# PROBLEM:
Please repeat the listing in its entirety, without any alteration.

Segment Start: GIVEN MATERIAL

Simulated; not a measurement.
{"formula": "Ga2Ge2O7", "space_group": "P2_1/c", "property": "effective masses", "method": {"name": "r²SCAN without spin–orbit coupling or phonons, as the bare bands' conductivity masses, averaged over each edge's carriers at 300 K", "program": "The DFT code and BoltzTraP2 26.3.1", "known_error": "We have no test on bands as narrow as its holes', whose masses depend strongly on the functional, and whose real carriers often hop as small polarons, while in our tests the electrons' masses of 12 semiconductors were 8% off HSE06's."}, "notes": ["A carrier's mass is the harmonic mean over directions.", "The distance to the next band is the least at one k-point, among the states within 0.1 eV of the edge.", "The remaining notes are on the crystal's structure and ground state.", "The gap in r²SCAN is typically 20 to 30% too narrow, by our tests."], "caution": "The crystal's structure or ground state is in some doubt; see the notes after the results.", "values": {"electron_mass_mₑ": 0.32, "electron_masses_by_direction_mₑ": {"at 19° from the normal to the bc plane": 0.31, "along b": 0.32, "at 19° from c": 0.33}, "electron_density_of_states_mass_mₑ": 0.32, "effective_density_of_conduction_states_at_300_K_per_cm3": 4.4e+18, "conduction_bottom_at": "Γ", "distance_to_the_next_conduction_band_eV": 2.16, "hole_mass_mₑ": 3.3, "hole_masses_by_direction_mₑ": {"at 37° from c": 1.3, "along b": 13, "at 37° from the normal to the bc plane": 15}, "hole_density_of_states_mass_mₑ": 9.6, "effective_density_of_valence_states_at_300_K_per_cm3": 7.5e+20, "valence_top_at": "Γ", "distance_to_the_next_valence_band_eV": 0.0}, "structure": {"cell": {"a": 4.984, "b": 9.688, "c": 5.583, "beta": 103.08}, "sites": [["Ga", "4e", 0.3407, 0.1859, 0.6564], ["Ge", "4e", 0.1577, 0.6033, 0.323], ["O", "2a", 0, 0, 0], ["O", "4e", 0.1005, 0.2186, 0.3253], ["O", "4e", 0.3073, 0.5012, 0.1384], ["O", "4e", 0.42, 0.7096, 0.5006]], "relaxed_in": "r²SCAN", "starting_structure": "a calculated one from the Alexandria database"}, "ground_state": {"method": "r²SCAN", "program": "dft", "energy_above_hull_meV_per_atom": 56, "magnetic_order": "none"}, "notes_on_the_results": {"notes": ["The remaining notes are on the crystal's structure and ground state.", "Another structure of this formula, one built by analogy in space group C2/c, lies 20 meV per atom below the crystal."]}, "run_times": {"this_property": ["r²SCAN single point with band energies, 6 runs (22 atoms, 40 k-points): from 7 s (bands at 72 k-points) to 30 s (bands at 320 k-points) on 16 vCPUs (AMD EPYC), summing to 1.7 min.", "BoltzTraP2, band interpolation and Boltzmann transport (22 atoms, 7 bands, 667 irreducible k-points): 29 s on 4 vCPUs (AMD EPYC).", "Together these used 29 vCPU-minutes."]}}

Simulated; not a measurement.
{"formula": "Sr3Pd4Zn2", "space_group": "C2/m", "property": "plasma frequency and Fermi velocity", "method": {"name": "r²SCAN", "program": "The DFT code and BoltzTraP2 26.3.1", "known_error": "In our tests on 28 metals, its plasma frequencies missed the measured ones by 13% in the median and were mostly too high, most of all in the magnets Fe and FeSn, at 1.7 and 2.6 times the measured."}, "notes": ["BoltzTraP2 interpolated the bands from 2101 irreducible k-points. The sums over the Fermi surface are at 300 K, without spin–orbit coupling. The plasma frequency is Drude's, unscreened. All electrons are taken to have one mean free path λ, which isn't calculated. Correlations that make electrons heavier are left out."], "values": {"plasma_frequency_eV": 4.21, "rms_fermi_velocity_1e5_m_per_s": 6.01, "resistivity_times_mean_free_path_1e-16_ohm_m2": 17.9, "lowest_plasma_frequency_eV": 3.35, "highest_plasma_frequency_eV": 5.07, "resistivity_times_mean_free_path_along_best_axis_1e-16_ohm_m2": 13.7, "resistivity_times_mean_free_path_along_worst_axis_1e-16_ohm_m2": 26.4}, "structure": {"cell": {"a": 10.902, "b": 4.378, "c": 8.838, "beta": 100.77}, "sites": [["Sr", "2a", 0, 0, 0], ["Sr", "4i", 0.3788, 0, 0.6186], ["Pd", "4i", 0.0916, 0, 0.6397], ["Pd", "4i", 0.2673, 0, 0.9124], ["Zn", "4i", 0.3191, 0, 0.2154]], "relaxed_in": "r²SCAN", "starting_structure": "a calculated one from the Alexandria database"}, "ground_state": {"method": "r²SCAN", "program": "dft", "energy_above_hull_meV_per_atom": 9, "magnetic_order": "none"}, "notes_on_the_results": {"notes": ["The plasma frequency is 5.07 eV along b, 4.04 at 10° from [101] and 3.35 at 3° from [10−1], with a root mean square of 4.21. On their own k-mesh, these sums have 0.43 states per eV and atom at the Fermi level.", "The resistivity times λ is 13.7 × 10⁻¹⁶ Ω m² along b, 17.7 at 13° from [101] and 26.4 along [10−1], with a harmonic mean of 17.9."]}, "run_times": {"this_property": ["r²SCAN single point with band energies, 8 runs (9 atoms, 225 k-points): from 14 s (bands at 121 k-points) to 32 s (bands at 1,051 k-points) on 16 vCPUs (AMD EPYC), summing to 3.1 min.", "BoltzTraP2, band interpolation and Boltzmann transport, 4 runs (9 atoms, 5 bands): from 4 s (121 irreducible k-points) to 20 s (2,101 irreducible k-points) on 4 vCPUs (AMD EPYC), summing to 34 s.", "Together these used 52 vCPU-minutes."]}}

Segment End: GIVEN MATERIAL

# RESPONSE TO THE EXERCISE:
Simulated; not a measurement.
{"formula": "Ga2Ge2O7", "space_group": "P2_1/c", "property": "effective masses", "method": {"name": "r²SCAN without spin–orbit coupling or phonons, as the bare bands' conductivity masses, averaged over each edge's carriers at 300 K", "program": "The DFT code and BoltzTraP2 26.3.1", "known_error": "We have no test on bands as narrow as its holes', whose masses depend strongly on the functional, and whose real carriers often hop as small polarons, while in our tests the electrons' masses of 12 semiconductors were 8% off HSE06's."}, "notes": ["A carrier's mass is the harmonic mean over directions.", "The distance to the next band is the least at one k-point, among the states within 0.1 eV of the edge.", "The remaining notes are on the crystal's structure and ground state.", "The gap in r²SCAN is typically 20 to 30% too narrow, by our tests."], "caution": "The crystal's structure or ground state is in some doubt; see the notes after the results.", "values": {"electron_mass_mₑ": 0.32, "electron_masses_by_direction_mₑ": {"at 19° from the normal to the bc plane": 0.31, "along b": 0.32, "at 19° from c": 0.33}, "electron_density_of_states_mass_mₑ": 0.32, "effective_density_of_conduction_states_at_300_K_per_cm3": 4.4e+18, "conduction_bottom_at": "Γ", "distance_to_the_next_conduction_band_eV": 2.16, "hole_mass_mₑ": 3.3, "hole_masses_by_direction_mₑ": {"at 37° from c": 1.3, "along b": 13, "at 37° from the normal to the bc plane": 15}, "hole_density_of_states_mass_mₑ": 9.6, "effective_density_of_valence_states_at_300_K_per_cm3": 7.5e+20, "valence_top_at": "Γ", "distance_to_the_next_valence_band_eV": 0.0}, "structure": {"cell": {"a": 4.984, "b": 9.688, "c": 5.583, "beta": 103.08}, "sites": [["Ga", "4e", 0.3407, 0.1859, 0.6564], ["Ge", "4e", 0.1577, 0.6033, 0.323], ["O", "2a", 0, 0, 0], ["O", "4e", 0.1005, 0.2186, 0.3253], ["O", "4e", 0.3073, 0.5012, 0.1384], ["O", "4e", 0.42, 0.7096, 0.5006]], "relaxed_in": "r²SCAN", "starting_structure": "a calculated one from the Alexandria database"}, "ground_state": {"method": "r²SCAN", "program": "dft", "energy_above_hull_meV_per_atom": 56, "magnetic_order": "none"}, "notes_on_the_results": {"notes": ["The remaining notes are on the crystal's structure and ground state.", "Another structure of this formula, one built by analogy in space group C2/c, lies 20 meV per atom below the crystal."]}, "run_times": {"this_property": ["r²SCAN single point with band energies, 6 runs (22 atoms, 40 k-points): from 7 s (bands at 72 k-points) to 30 s (bands at 320 k-points) on 16 vCPUs (AMD EPYC), summing to 1.7 min.", "BoltzTraP2, band interpolation and Boltzmann transport (22 atoms, 7 bands, 667 irreducible k-points): 29 s on 4 vCPUs (AMD EPYC).", "Together these used 29 vCPU-minutes."]}}

Simulated; not a measurement.
{"formula": "Sr3Pd4Zn2", "space_group": "C2/m", "property": "plasma frequency and Fermi velocity", "method": {"name": "r²SCAN", "program": "The DFT code and BoltzTraP2 26.3.1", "known_error": "In our tests on 28 metals, its plasma frequencies missed the measured ones by 13% in the median and were mostly too high, most of all in the magnets Fe and FeSn, at 1.7 and 2.6 times the measured."}, "notes": ["BoltzTraP2 interpolated the bands from 2101 irreducible k-points. The sums over the Fermi surface are at 300 K, without spin–orbit coupling. The plasma frequency is Drude's, unscreened. All electrons are taken to have one mean free path λ, which isn't calculated. Correlations that make electrons heavier are left out."], "values": {"plasma_frequency_eV": 4.21, "rms_fermi_velocity_1e5_m_per_s": 6.01, "resistivity_times_mean_free_path_1e-16_ohm_m2": 17.9, "lowest_plasma_frequency_eV": 3.35, "highest_plasma_frequency_eV": 5.07, "resistivity_times_mean_free_path_along_best_axis_1e-16_ohm_m2": 13.7, "resistivity_times_mean_free_path_along_worst_axis_1e-16_ohm_m2": 26.4}, "structure": {"cell": {"a": 10.902, "b": 4.378, "c": 8.838, "beta": 100.77}, "sites": [["Sr", "2a", 0, 0, 0], ["Sr", "4i", 0.3788, 0, 0.6186], ["Pd", "4i", 0.0916, 0, 0.6397], ["Pd", "4i", 0.2673, 0, 0.9124], ["Zn", "4i", 0.3191, 0, 0.2154]], "relaxed_in": "r²SCAN", "starting_structure": "a calculated one from the Alexandria database"}, "ground_state": {"method": "r²SCAN", "program": "dft", "energy_above_hull_meV_per_atom": 9, "magnetic_order": "none"}, "notes_on_the_results": {"notes": ["The plasma frequency is 5.07 eV along b, 4.04 at 10° from [101] and 3.35 at 3° from [10−1], with a root mean square of 4.21. On their own k-mesh, these sums have 0.43 states per eV and atom at the Fermi level.", "The resistivity times λ is 13.7 × 10⁻¹⁶ Ω m² along b, 17.7 at 13° from [101] and 26.4 along [10−1], with a harmonic mean of 17.9."]}, "run_times": {"this_property": ["r²SCAN single point with band energies, 8 runs (9 atoms, 225 k-points): from 14 s (bands at 121 k-points) to 32 s (bands at 1,051 k-points) on 16 vCPUs (AMD EPYC), summing to 3.1 min.", "BoltzTraP2, band interpolation and Boltzmann transport, 4 runs (9 atoms, 5 bands): from 4 s (121 irreducible k-points) to 20 s (2,101 irreducible k-points) on 4 vCPUs (AMD EPYC), summing to 34 s.", "Together these used 52 vCPU-minutes."]}}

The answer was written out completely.